With rastercube_config.py containing:

MODIS_HTTP_USER="foo"
MODIS_HTTP_PASS="bar"

1.3. Worldgrid

A worldgrid is a (chunked) georeferenced nD (n >= 2) array covering the whole earth. The first two dimensions are spatial dimensions and the third dimension is usually time.

The original use case for which the format was designed was to store MODIS NDVI timeseries for the pantropical areas (south america, africa and asia). MODIS NDVI images have a frequency of 8 days (if you use Terra and Aqua) and a ground resolution of 250x250m.

In the case of MODIS NDVI, there is also a quality indicator. So you would have two worldgrids : one containing NDVI and one containing quality. You could imagine more worldgrids if you were interested in other MODIS bands. You can also have worldgrid for other data types such as Global Land Cover data.

The rastercube package provides a simple API to store worldgrids on the Hadoop File System

1.4. Date management

Geographical rasters are usually downloaded as timestamped tiles. When creating a worldgrid, you want to ensure that you have the same dates available for each tile so you have a homogeneous time axis for the whole grid.

This is done by collecting the available date for a particular model tile and storing them in a .csv. See the ndvi_collect_dates.py script.

Note

If a particular MODIS tile is missing a date (this can happen due to satellite malfunction), you can just manually create a tile with all bad QA/NDVI

1.5. Input data files structure

The input data (e.g. the MODIS HDF tiles, the GLCF tiles) that are imported into worldgrid need to be stored on a traditional unix filesystem (or on NFS).

The environment variable $RASTERCUBE_DATA should point to the location where the data is stored.

For example, here is the layout used in the terra-i project. rastercube assumes that you have similar 0_input and 1_manual directories.

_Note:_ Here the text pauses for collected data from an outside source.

{"compound": "amorphous InGaZnO4", "system": "O atom (bonded to 1 In and 2 Ga at 1.86 to 2.15 Å), defect-free, quenched sample 3", "method": "r2SCAN", "remark": "such values missed their lab check; a learned potential made the glass; the sign means little, as η is near 1", "C_Q(¹⁷O) [MHz]": -4.12, "EFG tensor asymmetry": 0.93}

Computed values

| formula | case | theory | remark | ⁷¹Ga C_Q [MHz] |
|---|---|---|---|---|
| low-density amorphous InGaZnO4 (5.24 g/cm³) | Ga atom (bonded to 4 O; 3.63 Å from the defect) at interstitial H (charge -1; as H on metal; nearest metals In at 1.8 Å, In at 2.8 Å, Ga at 3.0 Å, Zn at 3.2 Å and In at 3.3 Å) | HSE06 on r²SCAN geometries | such values missed their lab check; a learned potential made the glass; usually not the lowest form at this charge; includes a lasting rearrangement of the glass | -14.4 |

According to r²SCAN on HSE06 geometries, the complex formed by an Al atom occupying a Si lattice site and an Al atom occupying a Si lattice site in alpha-quartz silicon dioxide (No. 154) (charge -1, spin 1/2, about C1 symmetry, nucleus: O with 1 Si at 1.58 Å and 1 Al at 1.70 Å, 2.73 Å from the atom with the most spin) (remark: in a test radical the isotropic part was over 25% off the all-electron value) has an isotropic part of the ¹⁷O hyperfine tensor of -6.36 MHz and an anisotropic part b of the ¹⁷O hyperfine interaction (A∥ = a_iso + 2b) of -12.0 MHz.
Calculated properties

DFT-r2SCAN predicts that an O atom (bonded to 1 In and 2 Ga; 3.21 Å from the defect) at interstitial H (charge -1; as H on metal; nearest metals In at 1.8 Å, In at 2.1 Å, Zn at 2.9 Å, In at 3.4 Å and In at 3.5 Å) in amorphous InGaZnO4 of low density (5.53 g/cm³) (remark: such values missed their lab check; a learned potential made the glass; usually not the lowest form at this charge) has a C_Q(¹⁷O) of 5.71 MHz and an electric field gradient asymmetry parameter of 0.30.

Simulation summary

* Si in Fd-3m, cleavage through a sheet of P on Si sites in the (111) plane, 1.95 P per nm² or 1 per 4 primitive cells of the plane, neutral cell, cut between atomic planes 2.36 Å apart: r2SCAN+rVV10 on r2SCAN geometries (remark: not checked against measurements; may depend on the slab's thickness; less certain, as the guest may lift the face's reconstruction) change in the relaxed work of separation per P atom (its segregation energy from the crystal to the new surface, negative if it embrittles) -1.40 eV, relative change in the relaxed work of separation (from the pure crystal's) -13.3 %, relaxed work of separation (both faces together) 2.86 J/m²
* (1,5-cyclooctadiene)(ethylcyclopentadienyl)iridium adsorbed on Ir(111), with a quarter layer of O in fcc hollows (2×2), coverage 0.98 per nm², intact: vdW-DF2 (remark: not checked against measurements) adsorption energy (negative if bound) -1.00 eV
* HfO2 in P42/nmc, Ti on Hf's site: DD-RSH-CAM (remark: this charge state isn't settled) distance from the Ti atom to its nearest neighbour, O (charge -2) 2.18 Å, displacement of the Ti atom from the lattice site (charge -2) 0.02 Å, distance from the Ti atom to its nearest neighbour, O (charge -4) 2.15 Å, displacement of the Ti atom from the lattice site (charge -4) 0.08 Å
* removal of one neutral hydrogen atom from a free, rearranged CHI3⁺ ion to leave CI3⁺: ωB97M-V//ωB97X-D3(BJ) (remark: not checked against measurements) dissociation energy at 0 K 2.35 eV
* the gas-phase reaction AlCl3(CO) → AlCl3 + CO: a collision-limit estimate on ωB97M(2)//PBE0-D3(BJ) (remark: not checked against measurements; at the collision or kT/h limit) log10 of an upper bound on the high-pressure rate constant in s⁻¹ (400 °C) 13.1
* low quartz (SiO2), (H_i + C_O) complex, net spin 1 μB at charge 0 and 0 μB at charge -1: DD-r2SCAN transition level above valence band (0/-1) 7.07 eV, transition level below conduction band (0/-1) 3.51 eV
* BHOH adsorbed on the W (110) facet: rev-vdW-DF2 (remark: this method missed its lab check) formation energy (against BH3(g), H2O(g) and H2(g)) -3.16 eV
* free pair of neutral germanium and lead atoms, lowest electronic state found, head-on collision, by centre-of-mass energy: scalar-relativistic Hartree-Fock (remark: not checked against measurements; lacks spin-orbit coupling, which matters here) distance of closest approach (at 1 eV) 2.124 Å, distance of closest approach (at 3 eV) 1.969 Å, distance of closest approach (at 10 eV) 1.723 Å, distance of closest approach (at 30 eV) 1.454 Å, distance of closest approach (at 100 eV) 1.174 Å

  • 0_input should contain all input raster data
  • 1_manual should contain some manually created files like the NDVI dates .csv
/home/julien/terra_i/sv2454_data
├── 0_input
│   ├── glcf_5.1
│   ├── hansen_dets
│   ├── landsat8
│   ├── MODIS_HDF
│   ├── modis_www_mirror
│   ├── prm
│   ├── terrai_dets
│   └── TRMM_daily
├── 1_manual
│   ├── hansen_wms
│   ├── ndvi_dates.csv
│   ├── ndvi_dates.short.csv
│   ├── ndvi_dates.terra_aqua.csv
│   ├── ndvi_dates.terra_aqua.short.csv
│   ├── ndvi_dates.terra.csv
│   └── qgis
├── 2_intermediate
│   ├── logs
│   ├── models
│   ├── models_rawndvi
│   └── terrai_dets
├── experimental
│   ├── glcf_dets
│   ├── glcf_dets_2
│   ├── land_cover
│   ├── qgis
│   ├── test2.hdf
│   └── test.hdf

1.6. Building the Cython modules

rastercube relies on Cython modules for some operation. Those cython modules need to be compiled. To do so, you can simply run the build.sh script in the root directory. There are a few gotchas though :

1.6.1. Building with Anaconda on OSX

If you are using OSX and use Anaconda’s python, you need to make sure that cython will build with Anaconda’s GCC and NOT clang or the system GCC. This is because Anaconda’s python is linked with libstdc++ (the GCC standard library) and OSX ships with a pre-C++11 version of libstdc++, which might lead to problems.

In short, ensure that if you run which gcc, it either points to Anaconda’s gcc or to a recent homebrew installed GCC.

You can control the C/C++ compiler used by setting the CC and CXX environment variables when building

CXX=/usr/local/bin/gcc-7 CC=$CXX ./build.sh

1.6.2. Building to use through Spark on a cluster

When you use rastercube with a Spark cluster, Spark will distribute the python egg (the output of build.sh) to all Spark worker nodes. Since we use native modules, you need to ensure that the egg is built for the correct CPU architecture. Assuming you have a homogeneous cluster, the easiest way to do so is to build rastercube and start the spark job from one of the cluster node.

Otherwise, if you build from a Linux machine, you need to make sure that GCC targets an architecture that is common to both your Linux machine and the cluster. You can play with the -march option in setup.py to target the correct CPU type, going all the way to march=i386 which should work but could lead to lower performance.